** ASSIGNED TASK **
According to the paper on the micro-robotic vision SoC, by what percentage does combining weight buffering with CNN loop ordering reduce measured MRAM read power?

** TEXT PROVIDED **

------------------------------------------------------------

## A 22nm 3.5TOPS/W Flexible Micro-Robotic Vision SoC with 2MB eMRAM for Fully-on-Chip Intelligence

Qirui Zhang, Hyochan An, Zichen Fan, Zhehong Wang, Ziyun Li, Guanru Wang, Hun-Seok Kim, David Blaauw and Dennis Sylvester University of Michigan, Ann Arbor, MI, USA; Email: qiruizh@umich.edu

Abstract We present a highly flexible micro-robotic vision SoC featuring a hybrid Processing Element (PE) for efficient processing of both Convolutional Neural Network (CNN) and non-CNN vision tasks with 2MB embedded MRAM for retentive fullyon-chip weight storage. Fabricated in 22nm, the design achieves 0.22nJ/pix for Harris corner detection (a non-CNN vision task) and 3.5TOPS/W (INT16) for CNN, a 60% efficiency improvement over state-of-the-art NVM-based NN ASICs.

Introduction: Autonomous *micro-robots* rely on navigation systems (Fig. 1) that are typically based on cameras and inertial sensors. This involves heavy vision workloads [1] such as feature detection/tracking and depth estimation. On CPUs and GPUs, these tasks consume > 30W [1], greatly exceeding actuation power of micro-robots [2]. To achieve low-power robotic vision, prior work [3][4][5] targets each vision task with a dedicated accelerator, making them unable to adapt to algorithm changes and requiring a substantial collection of accelerators at the cost of high design effort. In addition, with the rise of CNN-based vision [6], it is now essential that vision processors execute both non-CNN and CNN vision tasks efficiently.

Targeting efficiency of four major vision tasks in Fig. 1 that are sequentially executed in a navigational vision pipeline, we propose a novel hybrid PE in which non-CNN vision tasks achieve high efficiency by using a 2D-mapping architecture [7] while CNN is executed in an efficient output-channel-parallel systolic manner [8]. Combining both processing domains into a single PE array future-proofs the architecture, facilitating next generation CNN-heavy vision algorithms, while saving 40% area and leakage with <0.5% power overhead and no throughput loss, compared to two separate array implementations. To further improve energy efficiency, the design implements a number of key features: 1) 2MB MRAM for non-volatile fully-on-chip weight storage; 2) A unified Image-Activation Memory (IAMEM) with block-swapping-based input/output image buffering that reduces buffer footprint by 50% and eliminates data copy for multi-frame buffering; 3) A combination of weight buffering and CNN loop ordering that reduces measured MRAM read power by 88.4%.

Chip Architecture: Fig. 2 shows the top-level architecture consisting of a programmable Neural Vision Processing Unit (NVPU) that accelerates vision tasks, 2MB embedded MRAM, 936kB IAMEM, a Cortex-M33 sub-system with 256kB I/D memory, a SPI slave, and an input image interface.

------------------------------------------------------------

** INFORMATION SUPPLIED **
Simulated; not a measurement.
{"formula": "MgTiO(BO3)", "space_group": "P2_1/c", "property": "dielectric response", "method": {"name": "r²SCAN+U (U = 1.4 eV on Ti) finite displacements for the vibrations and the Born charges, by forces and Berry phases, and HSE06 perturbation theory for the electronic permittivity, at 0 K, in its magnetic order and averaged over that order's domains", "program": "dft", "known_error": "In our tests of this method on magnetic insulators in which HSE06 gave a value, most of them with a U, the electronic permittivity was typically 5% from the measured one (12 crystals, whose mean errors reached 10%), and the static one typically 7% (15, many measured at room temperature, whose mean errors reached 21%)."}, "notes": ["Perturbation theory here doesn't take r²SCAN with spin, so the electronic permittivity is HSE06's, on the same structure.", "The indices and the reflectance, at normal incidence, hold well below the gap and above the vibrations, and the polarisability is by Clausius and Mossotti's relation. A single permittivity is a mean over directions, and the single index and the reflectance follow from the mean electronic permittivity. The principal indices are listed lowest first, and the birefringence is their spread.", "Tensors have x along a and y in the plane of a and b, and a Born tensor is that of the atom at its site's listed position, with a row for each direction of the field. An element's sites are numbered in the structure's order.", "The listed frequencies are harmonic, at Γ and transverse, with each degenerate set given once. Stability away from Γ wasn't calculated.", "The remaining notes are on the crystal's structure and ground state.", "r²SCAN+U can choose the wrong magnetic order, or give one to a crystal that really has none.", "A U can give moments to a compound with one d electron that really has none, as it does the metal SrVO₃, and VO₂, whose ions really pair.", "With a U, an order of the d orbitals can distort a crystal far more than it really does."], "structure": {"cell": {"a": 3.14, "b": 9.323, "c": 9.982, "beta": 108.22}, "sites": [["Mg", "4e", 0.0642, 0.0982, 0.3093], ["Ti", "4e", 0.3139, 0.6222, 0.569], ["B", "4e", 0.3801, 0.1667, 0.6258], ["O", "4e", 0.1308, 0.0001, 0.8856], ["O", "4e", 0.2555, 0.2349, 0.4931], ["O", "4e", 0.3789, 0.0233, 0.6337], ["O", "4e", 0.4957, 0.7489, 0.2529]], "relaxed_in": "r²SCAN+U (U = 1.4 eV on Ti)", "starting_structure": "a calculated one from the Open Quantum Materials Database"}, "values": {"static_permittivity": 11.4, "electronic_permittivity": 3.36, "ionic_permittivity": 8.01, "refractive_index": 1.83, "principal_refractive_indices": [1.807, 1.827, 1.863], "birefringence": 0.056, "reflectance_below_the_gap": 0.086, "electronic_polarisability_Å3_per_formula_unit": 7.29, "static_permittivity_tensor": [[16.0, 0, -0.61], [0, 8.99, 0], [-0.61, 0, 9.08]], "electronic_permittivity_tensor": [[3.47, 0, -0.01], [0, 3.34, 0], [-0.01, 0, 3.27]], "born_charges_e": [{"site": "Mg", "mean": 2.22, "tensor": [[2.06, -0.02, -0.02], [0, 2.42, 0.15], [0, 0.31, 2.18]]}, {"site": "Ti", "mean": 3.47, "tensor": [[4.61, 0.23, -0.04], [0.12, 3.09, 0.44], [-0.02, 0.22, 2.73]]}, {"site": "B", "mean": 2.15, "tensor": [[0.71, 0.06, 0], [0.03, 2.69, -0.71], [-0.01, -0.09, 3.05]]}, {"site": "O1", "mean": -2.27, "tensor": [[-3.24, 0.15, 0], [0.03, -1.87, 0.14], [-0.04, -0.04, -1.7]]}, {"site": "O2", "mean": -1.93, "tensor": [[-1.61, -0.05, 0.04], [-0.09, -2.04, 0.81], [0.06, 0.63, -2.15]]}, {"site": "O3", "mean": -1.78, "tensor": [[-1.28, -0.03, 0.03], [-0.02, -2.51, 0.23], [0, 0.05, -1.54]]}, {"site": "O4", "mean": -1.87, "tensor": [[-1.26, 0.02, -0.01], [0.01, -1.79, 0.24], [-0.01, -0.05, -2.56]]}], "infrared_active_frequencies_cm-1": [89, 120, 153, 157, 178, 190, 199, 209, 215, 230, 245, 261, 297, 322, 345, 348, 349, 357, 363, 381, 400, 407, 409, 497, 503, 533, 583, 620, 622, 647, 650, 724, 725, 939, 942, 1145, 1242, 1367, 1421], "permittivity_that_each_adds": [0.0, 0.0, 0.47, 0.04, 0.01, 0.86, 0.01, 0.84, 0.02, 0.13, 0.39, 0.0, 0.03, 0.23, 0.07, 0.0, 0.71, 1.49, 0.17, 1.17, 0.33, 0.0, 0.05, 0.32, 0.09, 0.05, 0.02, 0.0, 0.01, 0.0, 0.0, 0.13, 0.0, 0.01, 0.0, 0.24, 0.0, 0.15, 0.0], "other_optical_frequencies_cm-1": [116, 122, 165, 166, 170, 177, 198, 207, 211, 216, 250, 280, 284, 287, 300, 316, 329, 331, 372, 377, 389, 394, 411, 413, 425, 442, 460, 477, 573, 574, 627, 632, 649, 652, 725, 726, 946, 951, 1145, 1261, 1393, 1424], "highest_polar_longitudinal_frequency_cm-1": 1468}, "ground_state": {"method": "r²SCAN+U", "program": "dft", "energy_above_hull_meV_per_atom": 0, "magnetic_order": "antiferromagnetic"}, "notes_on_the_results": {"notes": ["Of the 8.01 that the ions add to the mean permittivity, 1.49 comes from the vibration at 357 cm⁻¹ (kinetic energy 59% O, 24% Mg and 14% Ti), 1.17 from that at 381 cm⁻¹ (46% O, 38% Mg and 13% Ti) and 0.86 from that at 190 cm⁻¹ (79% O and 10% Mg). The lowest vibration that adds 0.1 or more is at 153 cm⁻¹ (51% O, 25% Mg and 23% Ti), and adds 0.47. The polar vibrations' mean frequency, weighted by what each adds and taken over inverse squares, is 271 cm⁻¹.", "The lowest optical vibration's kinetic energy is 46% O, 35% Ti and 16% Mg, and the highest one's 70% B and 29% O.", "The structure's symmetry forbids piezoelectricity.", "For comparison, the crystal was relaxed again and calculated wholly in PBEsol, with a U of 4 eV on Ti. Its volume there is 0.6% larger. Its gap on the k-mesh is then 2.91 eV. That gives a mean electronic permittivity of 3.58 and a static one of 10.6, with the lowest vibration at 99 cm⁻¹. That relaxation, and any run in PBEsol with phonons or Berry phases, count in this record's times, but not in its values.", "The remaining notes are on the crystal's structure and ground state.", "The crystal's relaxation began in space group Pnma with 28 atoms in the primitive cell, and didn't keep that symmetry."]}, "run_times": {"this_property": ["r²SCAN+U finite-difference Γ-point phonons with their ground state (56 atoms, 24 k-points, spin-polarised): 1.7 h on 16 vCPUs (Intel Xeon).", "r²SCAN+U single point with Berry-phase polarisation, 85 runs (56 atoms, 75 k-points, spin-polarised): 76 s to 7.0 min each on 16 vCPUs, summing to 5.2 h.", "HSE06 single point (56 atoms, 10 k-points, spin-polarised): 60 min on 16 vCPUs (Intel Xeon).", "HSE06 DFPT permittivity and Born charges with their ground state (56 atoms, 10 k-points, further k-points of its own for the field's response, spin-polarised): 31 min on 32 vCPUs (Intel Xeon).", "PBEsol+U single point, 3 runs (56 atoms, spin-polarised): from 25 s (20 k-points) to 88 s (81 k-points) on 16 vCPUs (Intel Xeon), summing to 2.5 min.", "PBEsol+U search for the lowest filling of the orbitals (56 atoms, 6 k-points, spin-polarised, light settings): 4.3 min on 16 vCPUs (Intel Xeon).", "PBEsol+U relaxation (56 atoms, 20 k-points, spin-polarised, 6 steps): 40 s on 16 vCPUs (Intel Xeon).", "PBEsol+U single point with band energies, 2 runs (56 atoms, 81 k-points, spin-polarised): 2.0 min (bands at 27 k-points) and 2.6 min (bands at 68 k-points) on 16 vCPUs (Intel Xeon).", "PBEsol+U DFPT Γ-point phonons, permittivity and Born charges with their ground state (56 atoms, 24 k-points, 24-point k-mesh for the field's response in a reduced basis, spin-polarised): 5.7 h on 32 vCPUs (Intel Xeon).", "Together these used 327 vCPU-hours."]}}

------------------------------------------------------------

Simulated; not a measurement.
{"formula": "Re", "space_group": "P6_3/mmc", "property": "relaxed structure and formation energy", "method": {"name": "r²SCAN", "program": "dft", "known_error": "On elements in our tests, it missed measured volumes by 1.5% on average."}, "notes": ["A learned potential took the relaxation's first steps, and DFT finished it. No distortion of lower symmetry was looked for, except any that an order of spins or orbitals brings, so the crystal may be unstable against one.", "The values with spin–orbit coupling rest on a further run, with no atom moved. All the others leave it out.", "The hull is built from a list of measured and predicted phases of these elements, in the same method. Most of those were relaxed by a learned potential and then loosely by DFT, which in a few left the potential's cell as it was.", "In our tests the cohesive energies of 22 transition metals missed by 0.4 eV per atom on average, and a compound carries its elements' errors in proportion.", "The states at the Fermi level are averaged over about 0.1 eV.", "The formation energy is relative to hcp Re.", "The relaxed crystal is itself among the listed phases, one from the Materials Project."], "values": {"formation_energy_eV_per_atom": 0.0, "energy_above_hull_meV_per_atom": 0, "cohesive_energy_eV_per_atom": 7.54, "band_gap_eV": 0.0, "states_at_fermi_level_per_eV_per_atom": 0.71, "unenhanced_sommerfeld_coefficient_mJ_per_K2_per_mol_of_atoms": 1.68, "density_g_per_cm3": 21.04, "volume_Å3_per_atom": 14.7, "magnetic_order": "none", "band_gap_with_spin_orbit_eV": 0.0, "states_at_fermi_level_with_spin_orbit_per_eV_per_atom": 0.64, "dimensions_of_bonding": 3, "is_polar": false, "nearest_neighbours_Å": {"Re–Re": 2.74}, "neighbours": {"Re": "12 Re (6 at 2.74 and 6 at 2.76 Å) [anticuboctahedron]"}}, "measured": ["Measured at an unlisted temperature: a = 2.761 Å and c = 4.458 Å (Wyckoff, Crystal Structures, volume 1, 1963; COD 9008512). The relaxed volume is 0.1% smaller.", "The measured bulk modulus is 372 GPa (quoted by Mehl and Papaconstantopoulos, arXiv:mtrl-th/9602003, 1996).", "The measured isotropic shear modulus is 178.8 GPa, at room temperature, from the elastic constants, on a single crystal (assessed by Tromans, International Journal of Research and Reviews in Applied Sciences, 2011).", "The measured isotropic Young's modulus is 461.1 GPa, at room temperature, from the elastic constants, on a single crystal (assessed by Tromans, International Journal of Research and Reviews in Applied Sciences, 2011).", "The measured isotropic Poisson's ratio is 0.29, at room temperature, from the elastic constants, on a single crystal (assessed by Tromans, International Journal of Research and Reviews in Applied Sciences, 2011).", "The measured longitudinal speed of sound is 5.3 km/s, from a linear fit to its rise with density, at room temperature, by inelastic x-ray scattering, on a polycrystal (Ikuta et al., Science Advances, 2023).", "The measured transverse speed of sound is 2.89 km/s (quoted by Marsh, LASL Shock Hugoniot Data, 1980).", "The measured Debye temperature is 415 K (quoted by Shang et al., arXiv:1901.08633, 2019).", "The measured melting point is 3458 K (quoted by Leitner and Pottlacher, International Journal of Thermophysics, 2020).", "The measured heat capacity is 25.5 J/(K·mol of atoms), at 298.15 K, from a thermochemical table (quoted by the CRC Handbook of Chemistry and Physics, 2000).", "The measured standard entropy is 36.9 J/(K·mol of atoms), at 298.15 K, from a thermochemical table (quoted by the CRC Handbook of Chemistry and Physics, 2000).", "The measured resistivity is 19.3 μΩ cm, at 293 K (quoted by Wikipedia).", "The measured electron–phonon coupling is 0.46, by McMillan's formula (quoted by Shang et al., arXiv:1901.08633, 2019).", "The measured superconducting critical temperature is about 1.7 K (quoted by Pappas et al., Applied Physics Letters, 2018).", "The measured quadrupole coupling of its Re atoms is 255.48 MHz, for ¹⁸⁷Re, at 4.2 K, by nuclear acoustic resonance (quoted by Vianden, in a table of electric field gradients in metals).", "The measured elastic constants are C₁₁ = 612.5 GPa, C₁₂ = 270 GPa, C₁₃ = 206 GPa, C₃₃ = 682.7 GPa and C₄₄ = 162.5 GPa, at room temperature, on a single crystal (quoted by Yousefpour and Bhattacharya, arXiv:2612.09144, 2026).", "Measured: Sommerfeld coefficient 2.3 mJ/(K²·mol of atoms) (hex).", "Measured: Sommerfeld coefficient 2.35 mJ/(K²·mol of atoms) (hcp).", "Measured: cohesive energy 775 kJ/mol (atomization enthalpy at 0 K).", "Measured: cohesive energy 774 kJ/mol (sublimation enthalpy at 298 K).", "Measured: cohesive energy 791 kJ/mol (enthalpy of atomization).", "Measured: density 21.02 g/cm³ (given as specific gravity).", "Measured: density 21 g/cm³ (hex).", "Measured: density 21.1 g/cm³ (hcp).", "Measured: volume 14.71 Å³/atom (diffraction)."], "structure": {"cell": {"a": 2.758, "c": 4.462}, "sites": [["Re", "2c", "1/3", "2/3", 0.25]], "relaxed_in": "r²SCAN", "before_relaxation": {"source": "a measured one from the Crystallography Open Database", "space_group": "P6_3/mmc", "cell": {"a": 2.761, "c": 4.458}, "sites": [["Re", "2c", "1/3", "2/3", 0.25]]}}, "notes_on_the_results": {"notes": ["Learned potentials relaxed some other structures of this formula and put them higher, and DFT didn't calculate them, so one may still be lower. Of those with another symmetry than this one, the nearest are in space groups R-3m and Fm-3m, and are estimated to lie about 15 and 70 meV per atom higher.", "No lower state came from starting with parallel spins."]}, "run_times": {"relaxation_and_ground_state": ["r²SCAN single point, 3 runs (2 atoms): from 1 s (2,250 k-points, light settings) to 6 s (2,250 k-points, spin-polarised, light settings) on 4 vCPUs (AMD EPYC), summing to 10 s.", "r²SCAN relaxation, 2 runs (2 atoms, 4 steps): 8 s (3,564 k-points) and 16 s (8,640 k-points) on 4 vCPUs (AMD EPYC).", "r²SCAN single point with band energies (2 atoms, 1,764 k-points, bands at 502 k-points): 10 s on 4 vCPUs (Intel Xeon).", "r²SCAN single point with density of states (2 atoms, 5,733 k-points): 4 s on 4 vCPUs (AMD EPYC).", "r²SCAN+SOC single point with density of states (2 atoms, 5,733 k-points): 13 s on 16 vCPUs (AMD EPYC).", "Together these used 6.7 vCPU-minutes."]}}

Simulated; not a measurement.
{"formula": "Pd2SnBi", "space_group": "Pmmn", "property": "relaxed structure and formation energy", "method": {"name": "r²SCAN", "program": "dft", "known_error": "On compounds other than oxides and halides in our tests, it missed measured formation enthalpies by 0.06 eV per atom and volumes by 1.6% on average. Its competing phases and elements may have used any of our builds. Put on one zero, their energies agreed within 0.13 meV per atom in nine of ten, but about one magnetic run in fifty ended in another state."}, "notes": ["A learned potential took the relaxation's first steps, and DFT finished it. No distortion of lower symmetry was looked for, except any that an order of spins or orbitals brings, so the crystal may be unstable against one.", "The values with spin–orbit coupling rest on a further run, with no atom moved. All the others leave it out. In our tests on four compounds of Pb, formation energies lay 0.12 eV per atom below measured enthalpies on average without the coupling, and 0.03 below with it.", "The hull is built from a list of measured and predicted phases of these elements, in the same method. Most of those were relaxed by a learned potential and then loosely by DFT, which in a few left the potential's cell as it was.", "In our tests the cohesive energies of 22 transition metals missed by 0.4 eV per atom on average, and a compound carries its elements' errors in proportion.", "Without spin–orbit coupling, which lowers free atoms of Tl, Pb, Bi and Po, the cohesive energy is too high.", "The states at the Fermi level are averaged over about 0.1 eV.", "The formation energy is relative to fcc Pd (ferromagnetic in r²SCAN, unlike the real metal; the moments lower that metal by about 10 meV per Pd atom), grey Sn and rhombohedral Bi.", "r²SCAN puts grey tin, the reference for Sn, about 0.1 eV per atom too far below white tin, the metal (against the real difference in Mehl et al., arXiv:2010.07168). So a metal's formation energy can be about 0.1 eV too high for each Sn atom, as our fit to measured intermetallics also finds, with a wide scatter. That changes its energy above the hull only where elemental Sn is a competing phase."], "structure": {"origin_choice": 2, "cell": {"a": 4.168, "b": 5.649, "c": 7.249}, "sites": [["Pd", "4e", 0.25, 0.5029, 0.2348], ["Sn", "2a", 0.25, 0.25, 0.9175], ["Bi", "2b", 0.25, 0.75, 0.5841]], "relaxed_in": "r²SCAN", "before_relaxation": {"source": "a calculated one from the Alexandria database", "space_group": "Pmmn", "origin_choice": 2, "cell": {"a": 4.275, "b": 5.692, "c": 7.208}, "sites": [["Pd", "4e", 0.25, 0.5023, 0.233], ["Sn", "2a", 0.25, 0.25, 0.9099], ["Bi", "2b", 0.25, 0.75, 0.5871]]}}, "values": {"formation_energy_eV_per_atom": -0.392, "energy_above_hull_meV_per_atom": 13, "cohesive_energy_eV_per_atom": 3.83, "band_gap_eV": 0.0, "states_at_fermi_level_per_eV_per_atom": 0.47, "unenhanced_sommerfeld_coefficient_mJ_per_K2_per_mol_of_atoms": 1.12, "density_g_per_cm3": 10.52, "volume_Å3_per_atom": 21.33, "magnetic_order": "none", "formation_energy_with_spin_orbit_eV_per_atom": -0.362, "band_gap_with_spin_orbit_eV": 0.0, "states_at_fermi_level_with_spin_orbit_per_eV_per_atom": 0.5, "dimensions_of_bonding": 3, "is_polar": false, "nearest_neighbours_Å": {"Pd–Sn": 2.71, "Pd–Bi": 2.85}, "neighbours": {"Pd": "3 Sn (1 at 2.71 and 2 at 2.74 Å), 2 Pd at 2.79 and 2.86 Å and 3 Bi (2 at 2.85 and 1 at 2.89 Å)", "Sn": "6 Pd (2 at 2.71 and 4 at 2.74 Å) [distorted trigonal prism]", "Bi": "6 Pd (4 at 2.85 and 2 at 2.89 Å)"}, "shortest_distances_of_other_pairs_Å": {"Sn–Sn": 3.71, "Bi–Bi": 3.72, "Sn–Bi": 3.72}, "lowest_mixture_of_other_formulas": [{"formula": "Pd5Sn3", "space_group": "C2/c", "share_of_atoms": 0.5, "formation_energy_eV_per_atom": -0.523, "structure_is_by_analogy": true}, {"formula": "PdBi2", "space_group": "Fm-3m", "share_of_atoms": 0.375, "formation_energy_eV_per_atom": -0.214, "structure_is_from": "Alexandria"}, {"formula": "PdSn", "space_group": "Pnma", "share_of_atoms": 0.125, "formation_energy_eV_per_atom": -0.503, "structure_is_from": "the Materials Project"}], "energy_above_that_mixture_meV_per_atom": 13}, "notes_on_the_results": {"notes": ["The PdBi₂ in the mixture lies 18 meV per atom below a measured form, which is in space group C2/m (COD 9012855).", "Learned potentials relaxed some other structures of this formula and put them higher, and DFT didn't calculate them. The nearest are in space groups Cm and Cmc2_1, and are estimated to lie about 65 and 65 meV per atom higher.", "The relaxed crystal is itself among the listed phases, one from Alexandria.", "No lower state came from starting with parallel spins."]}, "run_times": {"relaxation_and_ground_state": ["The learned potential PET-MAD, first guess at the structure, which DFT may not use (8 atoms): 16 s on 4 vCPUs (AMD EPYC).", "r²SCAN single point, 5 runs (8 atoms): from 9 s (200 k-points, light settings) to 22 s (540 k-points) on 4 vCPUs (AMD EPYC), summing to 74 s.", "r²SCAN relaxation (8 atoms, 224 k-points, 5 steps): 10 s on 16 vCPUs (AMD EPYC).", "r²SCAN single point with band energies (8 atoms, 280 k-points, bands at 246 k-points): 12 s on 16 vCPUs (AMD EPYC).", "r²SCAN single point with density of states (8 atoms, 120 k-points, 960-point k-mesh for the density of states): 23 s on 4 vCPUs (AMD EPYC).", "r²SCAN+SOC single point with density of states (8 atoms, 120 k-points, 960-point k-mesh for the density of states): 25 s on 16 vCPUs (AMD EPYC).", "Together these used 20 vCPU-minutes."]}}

------------------------------------------------------------

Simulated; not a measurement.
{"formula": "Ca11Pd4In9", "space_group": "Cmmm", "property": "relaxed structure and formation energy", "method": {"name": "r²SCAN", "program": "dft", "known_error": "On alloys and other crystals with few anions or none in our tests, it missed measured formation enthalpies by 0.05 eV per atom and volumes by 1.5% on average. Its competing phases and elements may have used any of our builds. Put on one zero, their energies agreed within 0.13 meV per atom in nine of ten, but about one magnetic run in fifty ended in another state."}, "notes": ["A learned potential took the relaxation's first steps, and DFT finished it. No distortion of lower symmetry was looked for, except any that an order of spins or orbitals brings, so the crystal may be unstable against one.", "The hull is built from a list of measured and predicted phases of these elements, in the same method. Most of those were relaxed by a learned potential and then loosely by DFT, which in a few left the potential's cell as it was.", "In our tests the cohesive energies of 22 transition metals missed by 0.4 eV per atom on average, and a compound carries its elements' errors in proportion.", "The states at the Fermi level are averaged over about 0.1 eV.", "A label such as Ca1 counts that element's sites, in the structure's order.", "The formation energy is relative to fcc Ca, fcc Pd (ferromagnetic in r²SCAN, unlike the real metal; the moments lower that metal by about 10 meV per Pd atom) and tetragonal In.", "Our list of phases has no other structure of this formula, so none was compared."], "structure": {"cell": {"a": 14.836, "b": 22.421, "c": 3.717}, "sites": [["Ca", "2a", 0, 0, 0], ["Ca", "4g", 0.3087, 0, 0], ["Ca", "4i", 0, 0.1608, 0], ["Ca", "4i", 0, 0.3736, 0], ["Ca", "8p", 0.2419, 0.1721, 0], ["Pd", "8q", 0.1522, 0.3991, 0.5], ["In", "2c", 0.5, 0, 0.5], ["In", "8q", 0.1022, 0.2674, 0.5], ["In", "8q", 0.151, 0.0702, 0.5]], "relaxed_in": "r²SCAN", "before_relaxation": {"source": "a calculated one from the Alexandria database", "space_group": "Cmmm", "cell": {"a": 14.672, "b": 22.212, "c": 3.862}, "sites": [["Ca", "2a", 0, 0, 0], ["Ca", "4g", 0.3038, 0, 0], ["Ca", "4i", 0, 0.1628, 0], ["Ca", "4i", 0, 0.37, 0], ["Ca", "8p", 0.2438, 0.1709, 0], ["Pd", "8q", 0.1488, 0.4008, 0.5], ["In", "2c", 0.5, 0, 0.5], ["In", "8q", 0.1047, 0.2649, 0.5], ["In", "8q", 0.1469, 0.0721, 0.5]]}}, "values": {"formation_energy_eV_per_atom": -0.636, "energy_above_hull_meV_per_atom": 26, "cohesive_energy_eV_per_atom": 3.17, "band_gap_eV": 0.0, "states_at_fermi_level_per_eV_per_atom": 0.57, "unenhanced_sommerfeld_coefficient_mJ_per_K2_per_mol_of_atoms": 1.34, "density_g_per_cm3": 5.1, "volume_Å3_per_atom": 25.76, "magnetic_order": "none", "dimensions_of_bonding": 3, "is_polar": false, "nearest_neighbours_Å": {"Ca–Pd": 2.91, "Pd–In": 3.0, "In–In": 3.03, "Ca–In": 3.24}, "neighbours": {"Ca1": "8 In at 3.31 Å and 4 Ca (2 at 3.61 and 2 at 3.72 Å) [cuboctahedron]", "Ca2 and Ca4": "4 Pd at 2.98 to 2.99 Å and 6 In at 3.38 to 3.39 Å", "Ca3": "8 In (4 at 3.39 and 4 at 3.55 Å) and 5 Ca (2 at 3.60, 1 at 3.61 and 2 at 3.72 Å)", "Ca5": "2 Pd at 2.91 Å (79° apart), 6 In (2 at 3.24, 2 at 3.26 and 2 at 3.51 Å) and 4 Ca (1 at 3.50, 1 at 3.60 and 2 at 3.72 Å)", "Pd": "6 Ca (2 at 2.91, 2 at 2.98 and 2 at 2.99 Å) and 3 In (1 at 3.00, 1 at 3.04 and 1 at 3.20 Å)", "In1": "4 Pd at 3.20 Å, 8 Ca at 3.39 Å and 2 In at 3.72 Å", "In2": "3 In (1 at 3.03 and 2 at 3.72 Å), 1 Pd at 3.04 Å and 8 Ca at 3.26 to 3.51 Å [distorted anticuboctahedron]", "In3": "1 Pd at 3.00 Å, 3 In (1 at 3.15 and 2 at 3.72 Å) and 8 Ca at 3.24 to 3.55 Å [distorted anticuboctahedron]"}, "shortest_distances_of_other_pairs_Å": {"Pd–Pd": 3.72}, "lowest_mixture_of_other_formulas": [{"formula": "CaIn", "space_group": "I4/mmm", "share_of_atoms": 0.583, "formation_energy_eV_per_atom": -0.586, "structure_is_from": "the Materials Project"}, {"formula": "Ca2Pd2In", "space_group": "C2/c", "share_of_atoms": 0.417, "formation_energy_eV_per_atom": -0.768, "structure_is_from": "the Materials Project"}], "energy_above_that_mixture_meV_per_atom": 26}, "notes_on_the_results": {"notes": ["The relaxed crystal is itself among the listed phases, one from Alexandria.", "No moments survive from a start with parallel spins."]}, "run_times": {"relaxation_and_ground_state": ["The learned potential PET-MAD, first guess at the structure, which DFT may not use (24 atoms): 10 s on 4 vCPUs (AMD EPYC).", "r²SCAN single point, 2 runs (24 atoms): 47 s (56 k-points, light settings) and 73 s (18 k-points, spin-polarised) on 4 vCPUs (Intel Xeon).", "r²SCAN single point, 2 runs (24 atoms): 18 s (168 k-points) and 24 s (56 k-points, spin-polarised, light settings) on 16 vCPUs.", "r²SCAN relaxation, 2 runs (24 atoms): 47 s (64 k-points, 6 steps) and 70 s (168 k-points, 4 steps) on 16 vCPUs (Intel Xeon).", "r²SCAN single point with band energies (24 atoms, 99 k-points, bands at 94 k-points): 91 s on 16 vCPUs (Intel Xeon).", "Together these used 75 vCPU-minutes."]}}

------------------------------------------------------------

** YOUR RESPONSE **
88.4%